--- PROMPT ---
Decide whether each of these statements agrees with the page excerpt on the future of the euro zone, answering yes or no and quoting the deciding words for each.
1. If the existing institutions have to muddle on, the money will need the approval of the German parliament.
2. The countries that pool their sovereignty on economic matters will be able to do without a Finance Ministry.
3. A free trade area made up of the U.S., the U.K. and Ireland would be a smaller market than the EU with the UK included.

--- PAGE EXCERPT ---

We can be sure that this is the end of the euro zone Mark I, which sought to run its currency with loose undertakings, declarations and conflicting, but powerless, institutions. We can also be sure that the changes necessary for the survival of the project sufficiently to become Mark II, will fundamentally change the European Union. There are two very broad future structures in prospect.

The first is that there simply is no way significant treaty changes will be capable of getting the necessary democratic mandate and that the existing institutions will have to muddle on. In this event the paymaster is Germany, the German parliament will have to approve the money and this will only be available on terms and conditions acceptable to the German electorate. This will represent the ceding of financial sovereignty to one power within the euro zone and it, Germany, will provide the leadership, discipline and resources to keep the show on the road. This will include the imposition of new taxes which all will have to pay. Some will be happy, many will not. Those who cannot stomach such a thing will drop out of the euro and join the non-euro members of the EU, which grouping will become more like the old EEC. All of this will work perfectly well.

The alternative is that those countries willing to go the full mile, which would be likely to include France, Germany and the northern and eastern countries able to run sound economies, will pool their sovereignty on economic matters. They will need a Parliament, a Finance Ministry, a full blown Central Bank and possibly an elected President. France is reported to be working on just such a plan. The rest will drop out into the EEC type group with their own currencies.

With either style of outcome the UK and other non-euro EU members should find no difficulty in establishing a more arms length arrangement connected to free trade which will be just as economically worthwhile as the present arrangements at the time when the whole thing appeared to work. What is imperative is that the euro zone has to decide, very soon, what it is going to do, or face the certainty of collapse.

The Prime Minister of the UK, David Cameron, has indicated that full scale preparations are in hand in case the euro zone goes over the cliff. It would be wise to include the thought of a free trade area consisting of the U.S., the U.K. and Ireland. This would be the largest single market in the world, bigger than the EU inclusive of the UK and a lot bigger without. There are very close business links between the UK and US and culturally and temperamentally it would be a far better fit. Moreover it would be anathema now for the UK to use the Euro, ever. The dollar could be a different matter.

--- SUPPLIED DATA ---
Calculated properties

At the r2SCAN level, an O atom (bonded to 2 In, 1 Ga and 1 Zn; 3.01 Å from the defect) at an O vacancy holding one H (charge -1; as H on metal; the missing O was bonded to 1 Ga and 3 Zn; nearest metals Zn at 2.0 Å, Ga at 2.2 Å, Zn at 2.5 Å, Zn at 2.5 Å and Zn at 2.7 Å) in low-density a-InGaZnO4 model with ρ = 5.53 g·cm⁻³ (remark: not checked against measurements; a learned potential made the glass; it may ionize in a larger cell; metals trap two of the electrons, and in HSE06 such forms are almost never as stable as charge +1; without the cell's charged background, about 0.2 eV higher per unit of positive charge; with the core hole its sign may differ) shows an O 1s binding energy shift in the initial-state approximation, relative to the O mean in the pristine film of 0.19 eV and an O 1s BE shift (initial state only, same atom, defective minus pristine) of 0.42 eV.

--- SOLUTION FOR THIS TASK ---
1. Yes: "the German parliament will have to approve the money"
2. No: "They will need a Parliament, a Finance Ministry, a full blown Central Bank"
3. No: "bigger than the EU inclusive of the UK"